I had a flash of insight last night, and I think I may have figured out how to do the TSP in O(log(2^n)^4.7). (Current best might be something like (2^n)(n^2)...)

I'm writing out a test program now, but if it works where do I go from here?

So... what? Do I talk to my professor/advisor? Do I write out the algorithm, get it signed and notarized and mail it to myself first?

Kakodaimonos

Talk to your professor/advisor. If you're worried about someone else taking credit for your insight, make a lab book.

Basically, buy one of those cardboard backed composition books, write down your ideas and algorithms and then in the upper hand corner, write down the date and sign it.

I doubt your advisor/professor would take the credit for it, but I'd also be surprised if the approach holds up. If it does, your professor should be able to help with the paper and publication that you'll need to do to get this properly dealt with.

xyierz

log(2^n) ? Do you mean O(n^4.7)? Hmmm...

Legionnaired

xyierz wrote: »

log(2^n) ? Do you mean O(n^4.7)? Hmmm...

No, I think (offhand) it's O((log(2^n))^C).

And yeah Kakodaimonos, I'm pretty skeptical myself. It may turn into just another pretty good heuristic attempt, but it might 'accidentally' find the optimal solution more often than not.

falsedef

Legionnaired wrote: »

xyierz wrote: »

log(2^n) ? Do you mean O(n^4.7)? Hmmm...

No, I think (offhand) it's O((log(2^n))^C).

And yeah Kakodaimonos, I'm pretty skeptical myself. It may turn into just another pretty good heuristic attempt, but it might 'accidentally' find the optimal solution more often than not.

What he means is that lg( 2^n ) = n. It's a property of logarithms.

You don't have the goods, I'm certain, but hypothetically someone with the algorithm would also need to be careful with their well being. I certainly wouldn't post openly on a forum about it, because that's embarrassing if wrong and dangerous if right. You might end up on the side of a milk cartoon. Luckily you fall into the former category, but next time, try to be a bit more secretive. :rotate:

xyierz

log(2 ^ n) = log2(2 ^ n) / log2(b) = n * (1 / log2(b))

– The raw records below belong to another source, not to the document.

Task: estimate the transition-state theory on HSE06-D3(BJ)//r2SCAN+rVV10 result for bis(acetylacetonato)dicarbonylruthenium adsorbed on a full inhibitor layer of bis(dimethylamino)dimethylsilane (bound by SiMe2(NMe2)2 + H* → SiC4H12N* + C2H7N; 0.7 per nm²) on methyl-functionalized amorphous SiO$_{2}$ (model of SiOCH) with 2.8 Si-CH$_{3}$/nm² and 1.4 OH/nm² (1.45 nm² supercell, gas pressure 10 Pa) (remark: not checked against measurements; one patch of a glass that a learned potential made; the slab may have a lower form; with estimated vibrations).
Answer: log10 of the equilibrium fractional coverage by the intact molecule, ignoring reactions (250 °C) -7.0

Task: estimate the transition-state theory on rev-vdW-DF2//r2SCAN+rVV10 result for trichloro(cyclopentadienyl)hafnium adsorbed on a full inhibitor layer of (dimethylamino)trimethylsilane (bound by SiMe3(NMe2) → SiC5H14N* + ½ H2; 1.9 per nm²), less one molecule per cell, on Ru(0001) (clean surface) (1.57 nm² supercell, gas pressure 10 Pa) (remark: not checked against measurements; with estimated vibrations).
Answer: log10 of the equilibrium fractional coverage by the intact molecule, ignoring reactions (250 °C) 0.0

Q: What does transition-state theory on optB88-vdW//r2SCAN+rVV10 give for acetylacetone (enol) adsorbed on Pt(111) (clean surface) (1.07 nm² supercell, gas pressure 10 Pa) (remark: not checked against measurements; its electronic state is in doubt)?
A: The log10 of the equilibrium fractional coverage by the intact molecule, ignoring reactions (250 °C) is -4.6.

Q: What does transition-state theory on rev-vdW-DF2//r2SCAN+rVV10 give for ethanol adsorbed on W(110) (clean surface) (1.13 nm² supercell, gas pressure 10 Pa) (remark: this method missed its lab check on desorption)?
A: The log10 of the equilibrium fractional coverage by the intact molecule, ignoring reactions (250 °C) is -3.5.

Task: estimate the transition-state theory on HSE06-D3(BJ)//r2SCAN+rVV10 result for (1-ethyl-1,4-cyclohexadiene)(ethylbenzene)ruthenium adsorbed on amorphous TiO$_{2}$ with 4.1 OH/nm² (1.46 nm² supercell, gas pressure 10 Pa) (remark: not checked against measurements; crowded by its periodic images; one patch of a glass that a learned potential made).
Answer: log10 of the equilibrium fractional coverage by the intact molecule, ignoring reactions (250 °C) -0.1

Task: estimate the transition-state theory on HSE06-D3(BJ)//r2SCAN+rVV10 result for Mo(CO)6 adsorbed on a full inhibitor layer of pivalic acid (bound by tBuCOOH + NH2* → C5H9O2* + NH3; 3.4 per nm²), less one molecule per cell, on amorphous Si$_{3}$N$_{4}$ film surface with NH$_{2}$ and NH site densities of 4.3 and 4.3 nm⁻², respectively (1.16 nm² supercell, gas pressure 10 Pa) (remark: not checked against measurements; one patch of a glass that a learned potential made; the slab has a lower form; with estimated vibrations).
Answer: log10 of the equilibrium fractional coverage by the intact molecule, ignoring reactions (250 °C) -7.0

Task: estimate the transition-state theory on r2SCAN+rVV10 result for HfCl4 adsorbed on a full inhibitor layer of iodoethane (bound by EtI → C2H5* + I*; 1.7 per nm²), less one molecule per cell, on amorphous HfO2 with 6.7 OH per nm² (1.19 nm² cell, gas at 10 Pa) (remark: not checked against measurements; one patch of a glass that a learned potential made; with estimated vibrations).
Answer: log10 of the equilibrium fractional coverage by the intact molecule, ignoring reactions (250 °C) 0.0

Q: What does transition-state theory on rev-vdW-DF2//r2SCAN+rVV10 give for tricarbonyl(trimethylenemethane)ruthenium adsorbed on a full inhibitor layer of pyridine (bound by pyridine → C5H4N* + ½ H2; 4.6 per nm²) on bare Mo(110) (1.54 nm² cell, gas at 10 Pa) (remark: not checked against measurements; with estimated vibrations)?
A: The log10 of the equilibrium fractional coverage by the intact molecule, ignoring reactions (250 °C) is -10.4.

Task: estimate the transition-state theory on rev-vdW-DF2//r2SCAN+rVV10 result for tetrakis(dimethylamido)hafnium adsorbed on H-terminated 4H-SiC(0001) (one H per surface Si atom) (0.98 nm² supercell, gas pressure 10 Pa) (remark: not checked against measurements; on the hexagonally stacked one of this polytype's two terraces).
Answer: log10 of the equilibrium fractional coverage by the intact molecule, ignoring reactions (250 °C) -10.6

Task: estimate the transition-state theory on optB88-vdW//r2SCAN+rVV10 result for HfI4 adsorbed on a full inhibitor layer of acetylacetone (enol) (bound by Hacac → C5H7O2* + ½ H2; 2.7 per nm²), less one molecule per cell, on bare Cu(111) (1.48 nm² cell, gas at 10 Pa) (remark: not checked against measurements; the inhibitors move aside, over an unknown barrier; with estimated vibrations).
Answer: log10 of the equilibrium fractional coverage by the intact molecule, ignoring reactions (250 °C) 0.0

Task: estimate the transition-state theory on HSE06-D3(BJ)//r2SCAN+rVV10 result for Mo(CO)6 adsorbed on a full inhibitor layer of butylphosphonic acid (bound by BuPO3H2 + OH* → PC4H10O3* + H2O; 5.4 per nm²) on amorphous Al$_{2}$O$_{3}$ with 7.2 OH/nm² (1.11 nm² supercell, gas pressure 10 Pa) (remark: not checked against measurements; one patch of a glass that a learned potential made; the reference layer relaxed to a lower form; the slab has a lower form; with estimated vibrations).
Answer: log10 of the equilibrium fractional coverage by the intact molecule, ignoring reactions (250 °C) -8.7

Task: estimate the transition-state theory on optB88-vdW//r2SCAN+rVV10 result for tetrakis(dimethylamido)hafnium adsorbed on a full inhibitor layer of ethanol (bound by EtOH + OH* → C2H5O* + H2O; 4.7 per nm²), less one molecule per cell, on amorphous Ta$_{2}$O$_{5}$ with 4.7 OH/nm² (1.27 nm² supercell, gas pressure 10 Pa) (remark: not checked against measurements; one patch of a glass that a learned potential made; the slab has a lower form; with estimated vibrations).
Answer: log10 of the equilibrium fractional coverage by the intact molecule, ignoring reactions (250 °C) -2.8

Task: estimate the transition-state theory on r2SCAN+rVV10 result for MoCl5 adsorbed on a full inhibitor layer of aniline (bound by aniline + OH* → C6H6N* + H2O; 4.2 per nm²), less one molecule per cell, on Cu2O(100) with 5.6 bridging OH per nm² (a model of copper's native oxide) (1.43 nm² cell, gas at 10 Pa) (remark: not checked against measurements; the adsorbed precursor is ionized, so this holds only at about one per cell; with estimated vibrations).
Answer: log10 of the equilibrium fractional coverage by the intact molecule, ignoring reactions (400 °C) 0.0

Task: estimate the transition-state theory on optB88-vdW//r2SCAN+rVV10 result for tetrakis(tert-butoxo)hafnium adsorbed on hydroxylated m-ZrO$_{2}$(-111) with 4.5 bridging OH/nm² (1.33 nm² supercell, gas pressure 10 Pa) (remark: not checked against measurements; includes a rearrangement of the surface).
Answer: log10 of the equilibrium fractional coverage by the intact molecule, ignoring reactions (250 °C) 0.0

Task: estimate the transition-state theory on r2SCAN+rVV10 result for WF6 adsorbed on a full inhibitor layer of acetylacetone (enol) (bound by Hacac → C5H7O2* + ½ H2; 3.4 per nm²), less one molecule per cell, on bare TiN(100) surface (1.78 nm² supercell, gas pressure 10 Pa) (remark: not checked against measurements; it binds more strongly between the inhibitors; its electronic state is in doubt; the adsorbed precursor is ionized, so this holds only at about one per cell; with estimated vibrations).
Answer: log10 of the equilibrium fractional coverage by the intact molecule, ignoring reactions (400 °C) -3.1

Q: What does transition-state theory on rev-vdW-DF2//r2SCAN+rVV10 give for bis(ethylcyclopentadienyl)ruthenium adsorbed on a full inhibitor layer of aniline (bound by aniline → C6H6N* + ½ H2; 2.0 per nm²) on Co(0001) (clean surface) (1.47 nm² supercell, gas pressure 10 Pa) (remark: not checked against measurements; the inhibitors move aside, over an unknown barrier; with estimated vibrations)?
A: The log10 of the equilibrium fractional coverage by the intact molecule, ignoring reactions (250 °C) is -5.6.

Crystal & Space group & Method & Total magnetic moment per atom [μB per atom] \\
\hline
Fe2Pt & I4/mmm & DFT (r2SCAN) & 2.14 \\
Sc2Be2C2S & R-3m & DFT (r2SCAN) & 0.00 \\
Li2CdGe & P4/nmm & DFT (r2SCAN) & 0.00 \\
In3O4 & C2/c & DFT (r2SCAN) & 0.00 \\
SrY2Se4 & P2/c & DFT (r2SCAN) & 0.00 \\
ZnCo3MnFe6GeO16 & Cm & r2SCAN+U & 0.79 \\
KCuS & Cmcm & r2SCAN+rVV10 & 0.00 \\
TaReB & Ima2 & DFT (r2SCAN) & 0.00 \\
manganese tetrafluoride & Cmce & r2SCAN+U & 0.00 \\
Sc2TiSi & P4_2/n & DFT (r2SCAN) & 0.00 \\
SrTiNb2N5 & Cmcm & r2SCAN+rVV10 & 0.00 \\
WBO4 & Amm2 & r2SCAN+U & 0.00 \\
CuHfSnO5 & P1 & r2SCAN+rVV10 & 0.00 \\
MgTiNi2 & Fm-3m & DFT (r2SCAN) & 0.00 \\
SrYSnSb3 & R-3m & DFT (r2SCAN) & 0.00 \\
rubidium lead trichloride & R3m & r2SCAN+rVV10 & 0.00 \\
When Ti₂Nb₂NiCu₃ in Pmm2, #25 is calculated with DFT (r2SCAN), the volume is 14.4 Å³/atom.
When FePt₂Ni₆ in C2/m, #12 is calculated with PET-OMat-S (machine-learned potential), the volume is 12.1 Å³/atom.
We ran PET-OMat-S (machine-learned potential) on ScMn₂Al₅ in I4/mmm, #139 and found that its volume is 15.3 Å³/atom.
We ran PET-OMAD-S (machine-learned potential) on Ir₃Rh₃TiAl in Fmmm, #69 and found that its volume is 13.8 Å³/atom.
We ran PET-OMat-S (machine-learned potential) on CaTl3 in Pm-3m and found that its volume is 29.2 Å³/atom. As measured, it has a volume of 27.54 Å³/atom (diffraction).
We ran EAM (force field) on Ag₂AuCu₅ in Cmmm, #65 (remark: doubtful: it relaxed to a cell whose proportions differ from the given one's by over 8%) and found that its volume is 14.1 Å³/atom.
We ran hybrid DFT (HSE06) on Cs2PbCl2Br2 in I4/mmm and found that its volume is 42.1 Å³/atom.
We ran DFT (PBEsol) on AgCdInS3 in Cm and found that its volume is 24.2 Å³/atom.
We ran DFT (PBEsol) on TiAl₇O₁₂ in P1, #1 and found that its volume is 8.6 Å³/atom.
We ran PBEsol+D3 on Ca₂SCl₂ in P3̄m1, #164 and found that its volume is 24.2 Å³/atom.
When Ti2V2Mn in I4/mmm is calculated with MACE-MPA-0 (machine-learned potential), the volume is 14.0 Å³/atom.
We ran HISS on HfZr₅AlAs₂ in Amm2, #38 and found that its volume is 20.0 Å³/atom.
When YCr₆Ge₆ in P6/mmm, #191 is calculated with MACE-MPA-0 (machine-learned potential), the volume is 14.5 Å³/atom.
When NbMoW₂ in Imm2, #44 is calculated with MACE-MPA-0 (machine-learned potential), the volume is 16.4 Å³/atom.
We ran DFT (PBEsol) on BaAlGa₃O₇ in P6₃, #173 and found that its volume is 12.4 Å³/atom.
We ran SevenNet-0 (machine-learned potential) on PbSO in P2₁3, #198 and found that its volume is 18.5 Å³/atom.
When Na₄LiSbO₅ in Cm, #8 is calculated with N12, the volume is 12.6 Å³/atom.
We ran MACE-MPA-0 (machine-learned potential) on ScZr₃Ru₄ in R3̄m, #166 and found that its volume is 17.3 Å³/atom.
We ran MACE-MPA-0+D3(BJ) (machine-learned potential) on CuAg3Hg2Si2Se4Te4 in C2 and found that its volume is 27.3 Å³/atom.
We ran DFT (PBEsol) on PdZn₃ in Pm3̄m, #221 and found that its volume is 13.7 Å³/atom.
When LiZrRhSn in F4̄3m, #216 is calculated with DFT (PBEsol), the volume is 16.4 Å³/atom.
When ordered FeSi₀.₇₅Ge₀.₂₅ in Im3̄m, #229 is calculated with SCAN, the volume is 10.4 Å³/atom.
We ran DFT-LDA on Ru₂Rh₃Pt₂ in C2/m, #12 and found that its volume is 13.6 Å³/atom.
When Sc₆Zn₆Sn₂Si in C2/m, #12 is calculated with DFT-LDA, the volume is 17.3 Å³/atom.
We ran r2SCAN+rVV10 on MnNiN₂ in I4̄2d, #122 and found that its volume is 9.6 Å³/atom.
We ran DFT (PBEsol) on PtAg3 in C2/m and found that its volume is 16.1 Å³/atom.
We ran r2SCAN+D3(BJ) on LiCN₄H₂O in P1̄, #2 and found that its volume is 9.8 Å³/atom.
When Ag₂ZnSi₂ in C2/m, #12 is calculated with DFT (r2SCAN), the volume is 17.9 Å³/atom.
When CdSn₄Te₅ in I4, #79 is calculated with PET-OMAD-S (machine-learned potential), the volume is 30.1 Å³/atom.
We ran SevenNet-0 (machine-learned potential) on Sr₂Cu₃O₅ in Cmmm, #65 and found that its volume is 13.6 Å³/atom.
When Cr₂AgS₄ in C2/m, #12 is calculated with DFT (r2SCAN), the volume is 18.4 Å³/atom.
When Y₂Pd₅Si₂ in P4/mmm, #123 is calculated with r2SCAN+SOC, the volume is 17.0 Å³/atom.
Computed values

compound & symmetry & system & theory & remark & surface energy [J/m²] \\
\hline
GeMoO4(1 1 0) surface & I41md, tetragonal & 6.8 Å film & DFT (r2SCAN) & - & 1.34 \\
CGe4Si5(0 1 0) surface & Cm, monoclinic & 7.5 Å film & hybrid DFT (HSE06) & doubtful: it includes the strain energy of another functional's geometry & 1.22 \\
AgAs2Ce(1 0 0) surface & P4/nmm, tetragonal & 4.0 Å film & MACE-MPA-0 (machine-learned potential) & - & 0.85 \\
Ti3NiS6 & R-3 & (11-20) surface, 11.5 Å film & DFT (r2SCAN) & - & 0.63 \\
Ta3Mo & C2/m & (100) surface, 13.8 Å film & DFT (PBEsol) & - & 2.80 \\
BiKSTe(11-20) surface & R3m, rhombohedral & 8.6 Å film & DFT (PBEsol) & - & 0.33 \\
Ag2GeTe3(0 1 0) surface & Cmc21, orthorhombic & 11.4 Å film & r2SCAN+D3(BJ)-ATM & - & 0.28 \\
CoNi2Sn4 & C2/m & (110) surface, 11.3 Å film & WC & doubtful: it includes the strain energy of another functional's geometry & 1.45 \\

Where b is the base of the original logarithm. 1 / log2(b) is a constant, so it can be pulled out of the O-notation.

So O(log(2^n)) = O(n).

Legionnaired

Sure enough, I finished the code sample and for 20 cities it takes just as much time as brute force.

*sigh*

DirtyDirtyVagrant

Wait, what? Is this some kind of mathematical breakthrough or something? I don't understand at all.